Update II: On Thursday, a T-Mobile official told Light Reading that the "team is hard at work" on the new pay-TV product, but didn't elaborate with respect to questions about the updated timing on the launch window.
The reported delay on the national TV launch enters the frame as T-Mobile and Sprint Corp. (NYSE: S) try to get their proposed merger approved. The focus and work involved on that process are also believed to have played a big part in the decision to delay the launch until 2019.
T-Mobile, which plans to use its coming 5G network to distribute the new TV service, has been telling regulators that the merger with Sprint would be key in creating the scale required to develop and launch a competitive and disruptive national pay TV service. In June, T-Mobile whined in its public interest statement that Layer3 TV's content acquisition costs are as much as 30% higher than larger MVPDs for the same programming and that Layer3 TV's small customer base precluded it from getting volume discounts on content. (See T-Mobile Promises 'A Lot of Firsts' for New OTT TV Service and T-Mobile Forming 'Wireless First' TV Strategy.)
T-Mobile has been boldly claiming that its disruptive OTT-TV service would have "a lot of firsts," but has also been extremely vague about what those firsts would be, other than to mention that it would try to extend the smartphone experience to the TV. (See T-Mobile Promises 'A Lot of Firsts' for New OTT TV Service.)
Consumers are "sick and tired of these outdated systems that the legacy cable companies have been bringing them, with their outdated program guides and the technology island that your TV represents, as opposed to your highly connected social media-fueled life that you live in your mobile phones," Mike Sievert, T-Mobile's president and COO, said in August. (See T-Mobile to Play the Customer Care Card With Layer3 TV .)
Easier said than done.

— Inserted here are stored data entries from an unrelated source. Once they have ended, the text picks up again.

First-principles data

crystal	space group	case	experiment	functional	remark	result
HfW4VN6	P3m1	-	-	DFT (r2SCAN)	not the ground state; doubtful	density 14.39 g/cm³; mean distance to the nearest neighbour 2.150 Å; lattice constant a 2.884 Å; lattice constant c 16.81 Å; mean distance from the W site to its 6 nearest neighbours 2.194 Å
TiTa2V3N6	P3m1	on the lattice of TiTa2Nb3N6	-	DFT-PBEsol	-	density of states within about 0.4 eV of the Fermi level 0.377 states/eV per atom; spin polarisation near the Fermi level -7.30 %; largest spin moment on one atom 0.355 μB
ZrAlSe	P4/nmm	on the lattice of ZrGaSe	-	DFT-PBEsol	without LO-TO splitting	top optical phonon 398 cm-1
Zr3N2	R-3m	at 4.5 GPa	-	DFT-PBEsol	doubtful: the average over energy may be far from the value at the Fermi level itself, and can even change the other way	density of states within about 0.2 eV of the Fermi level 0.538 states/eV per atom
AgNa2LaI6	R3	-	-	HLE17	doubtful	hole mass (harmonic mean over directions) 3.425 m_e
InAlSe3	Cc	-	-	DFT-PBEsol	without LO-TO splitting	top optical phonon 397 cm-1
In2AlAsSb2	P3m1	+2% biaxial strain in the (0001) plane	-	DFT (r2SCAN)	-	lowest optical phonon at the zone centre (negative if imaginary) 26.22 cm⁻¹
LaCu2Al3	P6/mmm	-	-	PET-OMat-S (machine-learned potential)	without LO-TO splitting	top optical phonon 386 cm-1
Sc2HfS4	Cmmm	-	-	MACE-MPA-0 (machine-learned potential)	-	bulk modulus 74 GPa
Ca2Ga3Zn	Cm	-	-	DFT-PBEsol	-	energy of formation -0.5 eV/atom
Ag2PbCl4	C2/m	on the lattice of Ag2PbBr4	-	DFT-PBEsol	-	lowest optical phonon at the zone centre (negative if imaginary) 19.12 cm⁻¹; mean electronic relative permittivity 4.019; long-wavelength refractive index (mean over directions) 2.005
Cu3Au-type Mn3Ge	-	+1.2% uniaxial strain along [001]	-	SCAN+rVV10	doubtful	energy relative to the unstrained cell -14.47 meV/atom; uniaxial stress, positive in tension 3.348 GPa
Mg2SbAsO6	Cmcm	-	-	DFT (r2SCAN)	-	hole mass (harmonic mean over directions) 2.563 m_e; highest zone-centre vibration of the computed cell 964.2 cm⁻¹
Y4Au3Li	P4/mmm	-	-	hybrid DFT (HSE06)	-	lowest optical phonon at the zone centre (negative if imaginary) 39.05 cm⁻¹
Cu2ZnBr4	P-42m	at 4.5 GPa	-	DFT (r2SCAN)	without LO-TO splitting	top optical phonon 232 cm-1
InGaSb2	R3m	-	-	DFT (LDA)	-	density of states within about 0.2 eV of the Fermi level 0.043 states/eV per atom
Pt2Ge3S2Se3	R3m	at 0.5 GPa	-	DFT-PBEsol	-	volume 19 Å³/atom
Na2MoOF5	I4mm	-	-	DFT-PBEsol	-	lowest optical phonon at the zone centre (negative if imaginary) -98.89 cm⁻¹
NbPt2Cu	Pmmm	on the lattice of WPt2Cu	-	optB88-vdW	-	density of states within about 0.2 eV of the Fermi level 0.551 states/eV per atom; mean Fermi velocity 5.542 10⁵ m/s
RuSi2Al6	P-62m	-	-	TM	-	density of states within about 0.2 eV of the Fermi level 0.297 states/eV per atom
SrPdCu2	R-3m	-	-	DFT-PBEsol	-	resistivity times mean free path, ρλ (in the basal plane) 9.995 10⁻¹⁶ Ω m²; resistivity times mean free path, ρλ (along c) 25.04 10⁻¹⁶ Ω m²; Poisson's ratio (Hill average) 0.336; longitudinal speed of sound in a polycrystal 3.878 km/s; transverse speed of sound in a polycrystal 1.926 km/s; elastic Debye temperature 236.9 K
CdB2GeO6	R-3	-	-	B1WC	-	calculated smallest direct gap 5.445 eV
YTl2BiSe4	P2/m	-	-	GW (G0W0 from PBEsol)	-	calculated band gap 1.0 eV
TiMoGe	Pmm2	on the lattice of TiNbGe	-	TASK	-	density of states within about 0.2 eV of the Fermi level 0.480 states/eV per atom
AlB4N5	Imm2	-	-	TPSS	doubtful	hole mass (harmonic mean over directions) 0.774 m_e
Nb2Ni3	Immm	on the lattice of Nb2Pt3	-	DFT-PBEsol	-	lowest optical phonon at the zone centre (negative if imaginary) 62.39 cm⁻¹
HfZrPtSe6	P3m1	-	-	HSE06+D3(BJ)	-	calculated smallest direct gap 1.462 eV
LuScN2	P3m1	-	-	DFT (r2SCAN)	-	calculated smallest direct gap 0.996 eV
pyrochlore lutetium titanate	-	at 3 GPa	-	r²SCAN+D3(BJ)+SOC	-	volume 11 Å³/atom
rhombohedral molybdenum disulphide	-	-1% uniaxial strain along [1-100]	unstrained MoS2 (P63/mmc): highest zone-centre phonon = 470 cm⁻¹ (300 K, infrared reflectivity)	HSE06+D3	without LO-TO splitting	top optical phonon 497 cm-1
KInH2	Cmcm	-	-	DFT (r2SCAN)	doubtful	hole mass (harmonic mean over directions) 0.324 m_e
ZrNbSn	I4/mmm	+3% biaxial strain in the (110) plane	-	DFT (r2SCAN)	-	lowest optical phonon at the zone centre (negative if imaginary) 81.96 cm⁻¹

Bloomberg reports today that T-Mobile was faced with having to launch a me-too, "garden-variety streaming platform," or waiting until it was in position to develop and launch a "groundbreaking product."
It appears to have taken the latter path, though people familiar with the situation tell Light Reading that the product is pretty much ready to go and the delay into 2019 has nothing to do with getting programming rights for the national offering. Still, when T-Mobile launches the new product, it will be facing off with competition that includes cable operators and other traditional MVPDs, as well as a crowded field of virtual MVPD services that include Sling TV, DirecTV Now, Hulu, PlayStation Vue, YouTube TV, fuboTV, Philo and a just-launched offering from Vidgo. (See Vidgo Soft-Launches National OTT-TV Service .)
Though the pay-TV market probably doesn't need yet another OTT-TV entrant just this instant, a delay in T-Mobile's national service launch will certainly be viewed by some as a setback and perhaps a bit of an embarrassment, given that the company has been making audacious claims about the coming service for months on end. (See OTT-TV Gains Slow to a Crawl in Q3, but Cord-Cutting Does Not – Analyst.)